Compiler hints, inlining and syntax consistency

Sat Dec 28 10:18:55 PST 2013

On Saturday, 28 December 2013 at 17:23:38 UTC, Ola Fosheim 
Grøstad wrote:
> STL is not great, has never been great, and probably will never 
> be great. Cool idea, bad execution for the language it was 
> implemented in. So they had to change C++ to support i better! 
> :-P
>
> How much time does a committee need to agree on a hash-table 
> implementation? Or should I say decades? STL is so 
> designed-by-a-committee that it hurts. It is not a shining 
> star! Not at all.
>
> STL is ok for early prototyping with C++11, but if you care 
> about performance you roll your own.

Nice tirade, but I only referenced STL for its take on 
algorithmic complexity requirements. If it makes the concept more 
palatable, you could instead imagine it as the anti-thesis of 
Java's collection interfaces.

> Single linked lists is very useful for situations where you 
> want lists that are mostly empty or short, but where you do not 
> want to impose an upperbound. O(N) on length() does not matter 
> much in many real-world scenarios.

In these cases you can use `walkLength` which is in itself the 
very warning you want.

> What you want is a (mild) warning if you use a templated 
> algorithm and that algorithm use a O(N) primitive where it is 
> invisible to the library user. A warning you should be able to 
> suppress (basically telling the compiler "trust me, this is 
> deliberate").

You could define a wrapper type to explicitly attach O(n) 
primitives onto ranges and/or containers, but generally the 
response is that you're using the wrong container, so this 
probably won't find its way to Phobos.

However, it should be noted that D supports flexible 
metaprogramming which has resulted in algorithms with looser 
requirements, such as Andrei's 
`std.algorithm.levenshteinDistance` which doesn't require random 
access, circumventing the problem entirely.

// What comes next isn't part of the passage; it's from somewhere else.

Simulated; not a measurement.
{"formula": "Fr3Cm(PO4)2", "space_group": "P-3m1", "property": "band gap", "method": {"name": "HSE06, without phonons or spin–orbit coupling, but for the values that name the coupling", "program": "dft", "known_error": "We have no test on such magnets, and in our tests on four magnetic dioxides of actinides HSE06 missed the measured gap by 0.3 eV on average."}, "notes": ["Whether the gap is direct is judged in the zone of the magnetic cell, which is twice as large as the crystal's primitive cell and folds its bands.", "That is with the moments along c, and is only an estimate, since a magnet's band edges may be other states in the two methods.", "The remaining notes are on the crystal's structure and ground state.", "Nearly all the compounds of Cm and Fr from which the hull is built are copies of like elements' compounds, so a missing competing phase is likelier than usual.", "r²SCAN can choose the wrong magnetic order, or give one to a crystal that really has none."], "caution": "The crystal's structure or ground state is in some doubt; see the notes after the results.", "values": {"band_gap_eV": 5.59, "gap_type": "indirect", "least_direct_gap_eV": 5.78, "band_gap_with_spin_orbit_eV": 5.09}, "structure": {"cell": {"a": 5.93, "c": 8.75}, "sites": [["Fr", "1a", 0, 0, 0], ["Fr", "2d", "1/3", "2/3", 0.2304], ["Cm", "1b", 0, 0, 0.5], ["P", "2d", "1/3", "2/3", 0.7088], ["O", "2d", "1/3", "2/3", 0.8832], ["O", "6i", 0.1908, 0.8092, 0.6488]], "relaxed_in": "r²SCAN", "starting_structure": "a guess, made by putting other elements into another crystal's structure, with its cell estimated from like compounds, by learned potentials and a fit to DFT's volumes"}, "ground_state": {"method": "r²SCAN", "program": "dft", "energy_above_hull_meV_per_atom": 9, "band_gap_eV": 4.23, "band_gap_with_spin_orbit_eV": 3.73, "magnetic_order": "antiferromagnetic", "kind_of_order_is_decided_in_this_method": false}, "notes_on_the_results": {"notes": ["The gap with spin–orbit coupling is HSE06's, less the 0.50 eV that the coupling takes from the gap in r²SCAN on this structure.", "The remaining notes are on the crystal's structure and ground state.", "The crystal lies 9 meV per atom above another structure of this formula, one built by analogy with a form of Cs₃GdP₂O₈, in space group P2_1.", "The magnetic order is undecided, since the lowest states are too close to rank with confidence.", "The gap depends on the order: in r²SCAN and on the same k-points, another state, with a net moment of 7.0 μB per formula unit, has a gap that is 0.08 eV narrower.", "The ground state's band edges weren't searched for again with spin–orbit coupling, so its gap with that may be too wide."]}, "run_times": {"this_property": ["HSE06 single point with band energies (28 atoms, 9 k-points, bands at 3 k-points, spin-polarised): 7.0 min on 32 vCPUs (Intel Xeon)."]}}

> Why is that?  If your non-associative array on average is of 
> length 3-4 then it might outperform an associative array.

In terms of advantages, it is only a minor syntactical benefit 
over using std.algorithm.among/canFind/find.

But the disadvantages are serious, most notably generic code that 
uses `in` and assumes it has some complexity guarantee would 
experience a blow-up in complexity when an array is passed.

Further, adding syntax sugar to such an operation sends the wrong 
signal and is thus asking for trouble during code maintenance - 
initially the array might have been small and use of `in` 
judicious, but later down the line the array grows while the use 
of `in` is preserved because it *looks* low-cost (after all, it 
looks identical to AA lookup). Alternatively, it can be a 
teaching problem; by having the scalable AA lookup and the 
non-scalable array lookup use the same syntax, a beginner could 
produce really bad code as a result of the hidden but vital 
difference.

(Also, for many typical element types, a length of 3-4 is an 
extremely conservative measure. The number where an array starts 
to be slower can be much, much higher than that, but the idea is 
that scalability is initially more important than 
micro-optimization [unless it's a C program, in which case using 
anything but an array is often not even worth the effort])